We use the stochastic Gompertz population model to analyse the strength of density dependence in the data.The model is defined through

\[N_{t+1} = N_t \exp(a - b \log N_t + \epsilon_t)\]

where \(N_t\) is population density or size in year \(t\), \(a\) is an intercept, \(b\) is a measure of the strength of density dependence and \(\eta\) is normally distributed process error with mean zero and standard deviation \(\tau\). By log transforming the population abundance and putting \(x_t = \log N_t\) this simplifies to

\[x_{t+1} = a + c x_t + \epsilon_t\]

where \(c = 1 - b\) is the lag 1 autocorrelation of the log transformed population abundance when the process is stationary.

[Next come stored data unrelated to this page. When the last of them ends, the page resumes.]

DFT results

Task: estimate the r²SCAN result for BiBr6CsLi2 (space group #148) (-0.5% biaxial strain in the (10-10) plane) (remark: without LO-TO splitting).
Answer: highest optical phonon frequency at Γ 247 cm-1

Q: What does TM give for HfAuGa (space group F-43m)?
A: The harmonic mean of the directional hole effective masses is 0.709 m₀.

Calculations on ZrSnSi (C2/c) with Eliashberg theory (on r2SCAN's linear response, with PBEsol's spin-orbit correction) yield a λ⟨ω²⟩ (r2SCAN, with any SOC correction) of 165 meV² and a logarithmic average phonon frequency ω_log in r2SCAN, including any spin-orbit correction of 15.8 meV.
With r²SCAN, we obtain for TiVB4 (P6/mmm) a λ⟨ω²⟩ (r2SCAN, with any SOC correction) of 912 meV², a logarithmic average phonon frequency ω_log in r2SCAN, including any spin-orbit correction of 45.3 meV and a thermodynamic critical magnetic field at 0 K of 0 mT.
Calculations on In5Te6 (C2/m) with Eliashberg theory (on r2SCAN's linear response, with PBEsol's spin-orbit correction) yield a λ⟨ω²⟩ (r2SCAN, with any SOC correction) of 47 meV² and a logarithmically averaged phonon energy ħω_log of 8.8 meV.
With Eliashberg theory (on r2SCAN's linear response, with PBEsol's spin-orbit correction), we obtain for CaTe3Y2 (P-3m1) a λ⟨ω²⟩ (r2SCAN, with any SOC correction) of 67 meV² and a logarithmic average phonon frequency ω_log in r2SCAN, including any spin-orbit correction of 9.0 meV.
Calculations on SrMgIn3 (I-4m2) with r²SCAN yield a λ⟨ω²⟩ (r2SCAN, with any SOC correction) of 46 meV² and a logarithmic average phonon frequency ω_log in r2SCAN, including any spin-orbit correction of 8.9 meV.
With r²SCAN, we obtain for As2Dy2Ni (P63/mmc) a λ⟨ω²⟩ (r2SCAN, with any SOC correction) of 56 meV², a logarithmic average phonon frequency ω_log in r2SCAN, including any spin-orbit correction of 11.7 meV and a thermodynamic critical magnetic field at 0 K of 0 mT.
Calculations on CuNbSi (P4/nmm) with r²SCAN yield a λ⟨ω²⟩ (r2SCAN, with any SOC correction) of 88 meV² and a logarithmically averaged phonon energy ħω_log of 22.1 meV.
With Eliashberg theory (on r2SCAN's linear response, with PBEsol's spin-orbit correction), we obtain for MoPt2-type Pt2W a λ⟨ω²⟩ (r2SCAN, with any SOC correction) of 127 meV² and a logarithmically averaged phonon energy ħω_log of 14.3 meV.
Calculations on CsPt2P2 (C2/m) with Eliashberg theory (on r2SCAN's linear response, with PBEsol's spin-orbit correction) yield a λ⟨ω²⟩ (r2SCAN, with any SOC correction) of 217 meV² and a logarithmically averaged phonon energy ħω_log of 12.8 meV.
Calculations on CsHg3Bi (Cmcm) with Eliashberg theory (on r2SCAN's linear response, with PBEsol's spin-orbit correction) yield a λ⟨ω²⟩ (r2SCAN, with any SOC correction) of 20 meV² and a logarithmic average phonon frequency ω_log in r2SCAN, including any spin-orbit correction of 4.0 meV.
With r²SCAN, we obtain for CaCo2Si2 (I4/mmm) a λ⟨ω²⟩ (r2SCAN, with any SOC correction) of 183 meV² and a logarithmic average phonon frequency ω_log in r2SCAN, including any spin-orbit correction of 27.4 meV.
With r²SCAN, we obtain for MgSc2Zn3 (P-3m1) a λ⟨ω²⟩ (r2SCAN, with any SOC correction) of 129 meV² and a logarithmic average phonon frequency ω_log in r2SCAN, including any spin-orbit correction of 15.6 meV.
Calculations on NbSb (Cmcm) with Eliashberg theory (on r2SCAN's linear response, with PBEsol's spin-orbit correction) yield a λ⟨ω²⟩ (r2SCAN, with any SOC correction) of 142 meV² and a logarithmic average phonon frequency ω_log in r2SCAN, including any spin-orbit correction of 15.5 meV.
Calculations on Ni2Ga3 (P-3m1) with r²SCAN yield a λ⟨ω²⟩ (r2SCAN, with any SOC correction) of 80 meV², a logarithmic average phonon frequency ω_log in r2SCAN, including any spin-orbit correction of 18.7 meV and a clean-limit depairing current density of 0.00 MA/cm².
With r²SCAN, we obtain for B12Y (Fm-3m) a λ⟨ω²⟩ (r2SCAN, with any SOC correction) of 1097 meV² and a logarithmic average phonon frequency ω_log in r2SCAN, including any spin-orbit correction of 44.5 meV.
Calculations on GeSc3Se2 (Immm) with r²SCAN yield a λ⟨ω²⟩ (r2SCAN, with any SOC correction) of 126 meV² and a logarithmic average phonon frequency ω_log in r2SCAN, including any spin-orbit correction of 21.8 meV.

Computed values

BaSb2Te4 (Pnma); r2SCAN+rVV10; formation energy: -0.67 eV per atom
Mn2Ti2F15 (C2); r2SCAN+U+rVV10; formation energy: -3.09 eV per atom
Ta5Si3B (P63/mcm); r2SCAN; formation energy: -0.68 eV per atom
Ga₂Fe₃Cu₃Se₈ (No. 81); r2SCAN; formation energy: -0.44 eV per atom
In₄BiTe₃ (No. 166); r2SCAN+rVV10; formation energy: -0.30 eV per atom
RuZr₃Ba₂₄O₃₁S (No. 99); r2SCAN; formation energy: -2.83 eV per atom
Ir₃Pt₃TlRb₂B₇N₇Te₁₂ (No. 143); r2SCAN+rVV10; formation energy: -0.80 eV per atom
NbBi₃O₅Cl₄ (No. 11); r2SCAN+rVV10; formation energy: -1.77 eV per atom
silicon disulfide (SiS₂) (No. 33); r2SCAN+rVV10; formation energy: -0.72 eV per atom; vs observed: SiS2 (Ibam): formation enthalpy = -250.6 kJ/mol (298 K)
Hf3Zr3O10Se2 (Pc); r2SCAN+rVV10; formation energy: -3.43 eV per atom
CeUSb2 (P-3m1); r2SCAN; formation energy: -0.94 eV per atom
Al₂Ga₂ZnMgTe₂Se₆ (No. 5); r2SCAN+rVV10; formation energy: -0.85 eV per atom
In₄Cd₄Pd₄IrLi₃ (No. 123); r2SCAN+rVV10; formation energy: -0.45 eV per atom
Al₄AsP₃ (No. 31); r2SCAN; formation energy: -0.71 eV per atom
CuP2O6 (C2/c); r2SCAN+U+rVV10; formation energy: -2.02 eV per atom
CuPt₂ (No. 164); r2SCAN+D4; formation energy: -0.12 eV per atom
Ac₂SbN (No. 11); r2SCAN; formation energy: -1.47 eV per atom
Lu₃Ba₄HO₇I₂ (No. 4); r2SCAN; formation energy: -2.96 eV per atom
KBa₅PoB₃O₉ (No. 45); HSE06; formation energy: -2.65 eV per atom
Mo₃Si₄ (No. 139); r2SCAN; formation energy: -0.41 eV per atom
Nb₂Sc₄BaTe₄ (No. 123); r2SCAN+rVV10; formation energy: -0.94 eV per atom
TaIn₆Ni₁₂Te₁₂ (No. 4); r2SCAN+rVV10; formation energy: -0.19 eV per atom
BiAl₂As (No. 122); r2SCAN+rVV10; formation energy: -0.26 eV per atom
SiAs₂O₅ (No. 57); HSEsol; formation energy: -1.88 eV per atom
Be₂Zn₂₃S₂₄ (No. 8); r2SCAN; formation energy: -0.94 eV per atom
Be₇Co₄Ti₃Si (No. 71); r2SCAN; formation energy: -0.37 eV per atom
Zn₄CuLa (No. 187); r2SCAN; formation energy: -0.33 eV per atom
Mg₆SiO₈ (No. 225); r2SCAN; formation energy: -2.98 eV per atom
Y₄KGe₅ (No. 63); r2SCAN; formation energy: -0.79 eV per atom
AlYSrBaO₅ (No. 46); PBE0; formation energy: -3.17 eV per atom
Ag₂TlSe₂ (No. 139); r2SCAN; formation energy: -0.19 eV per atom
Ba₂Ge₅N₈ (No. 31); r2SCAN+rVV10; formation energy: -0.57 eV per atom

and uncertainty in measurements, \(y_t\) are simply normal random variates around \(x_t\):

\[y_t = x_t + \eta_t \]

where \(\eta_t \sim N(0,\sigma^2)\)

## Kalman Filtering

Since the model is linear we can compute the likelihood directly by means of a Kalman filter. There are various ways of going about this, and the paper provides some general details:

The Kalman filter was initiated by assuming a wide prior distribution on the initial state centred around the first observation, \(x_1 \sim N( y_1, 10)\). For each model and data set the numerical maximisation (using the BFGS algorithm implemented in the optim function) was repeated for 50 random starting values to ensure that we found the global optimum

Some useful detail here, but still a bit vague for our purposes, or are things we might have done differently.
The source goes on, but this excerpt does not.